Molecules in solids and liquids are bound together by electric and magnetic forces. Unlike the neutrino, photons, by nature are electromagnetic and they easily interact with these bonds.
If you looked at that graph at the top of the Wikipedia page, you would see that the absorption coefficient for light in water is in the range of about 0.0001 to 0.01 per centimeter. This means that over distances between 100 cm (red) or 10,000 cm (blue), the light energy will be reduced to about 36.8 percent of its original level (one divided by the base of the natural logarithms) and thus 63.2 percent is absorbed, or converted to heat along the way. When anyone says water is ‘perfectly transparent,’ they usually are referring to distances that are less than 10 cm.
Light does not ‘fade away.’ Photons are packets of energy. Their motto is “We Deliver.” Light intensity is measured in watts per square meter for a continuous flow. That is potential heating power. A standard measure of heat energy is the BTU. A heat flow of one BTU/sec is equivalent to about 1055 watts.

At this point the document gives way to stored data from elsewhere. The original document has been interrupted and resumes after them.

[PBE] tetragonal Sr2HfRuO6 [I4/m], shear strain of +3.38% between the [110] and [001] directions: net magnetic moment μ = 0.20 μ_B/atom
[PBE] NiAs-type MnSe [P63/mmc], +1% uniaxial strain along [1-100]: mean atomic volume = 19.3 Å³ per atom; vs measured: unstrained MnSe (P63mc): volume = 24.70 Å³/atom (diffraction)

| crystal | symmetry | functional | result |
|---|---|---|---|
| CaBiVO₅ | P-1, no. 2 | r2SCAN | field gradient Vzz (Ca) -1.29 ×10²¹ V/m²; field gradient's asymmetry (Ca) 0.94; quadrupole coupling size (Ca) 1.27 MHz; highest NQR line (Ca) 0.246 MHz; field gradient Vzz (Bi) -71.7 ×10²¹ V/m²; field gradient's asymmetry (Bi) 0.38 |
| Mg12IrIn6 | R-3 | r2SCAN | width of hyperbolic range 0.00 eV; mean interband ε2 from 800 to 2500 nm 84 |
| RbTl₂Ni₂F₇ | I4/mmm, no. 139 | r²SCAN+U | mean Bader basin volume (Rb) 20.9 Å³; mean Bader basin volume (Tl) 27.6 Å³; mean Bader basin volume (Ni) 8.6 Å³; mean Bader basin volume (F) 12.8 Å³ |
| tetragonal Ni₃P | - | r2SCAN | interband ε2 (3 eV) 11; interband ε2 (5 eV) 7.3 |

The confusion about infrared being heat energy is common. It is terrestrial temperature range heat radiation. Light is solar temperature range heat radiation. If you look at a plot of the solar spectrum, you will see the vertical axis labeled in watts per square meter per frequency or wavelength interval peaks out in the middle of the optical range.
One very simple question for Myrrh.
Give an definition of “thermal infrared”. When you say “thermal infrared” what exactly are you including and what exactly are you excluding? You use this phrase repeatedly and it is a central point in many of your posts, so I would like to know precisely what your definition is.
RJ @ur momisugly August 26, 2011 at 12:30 am
Yes, I don’t know about the numbers, but it doesn’t have the annoying distractions in the Trenberth. It’s interesting that the Wikipedia gatekeepers prefer it too. As far as I’m aware, they have never shown the Trenberth cartoon.
Tallbloke @ur momisugly August 26, 2011 at 4:40 am
An elemental parcel of air means a very small quantity approaching zero, as employed in calculus. Molecules within the parcel would radiate in all directions, and at its boundaries too.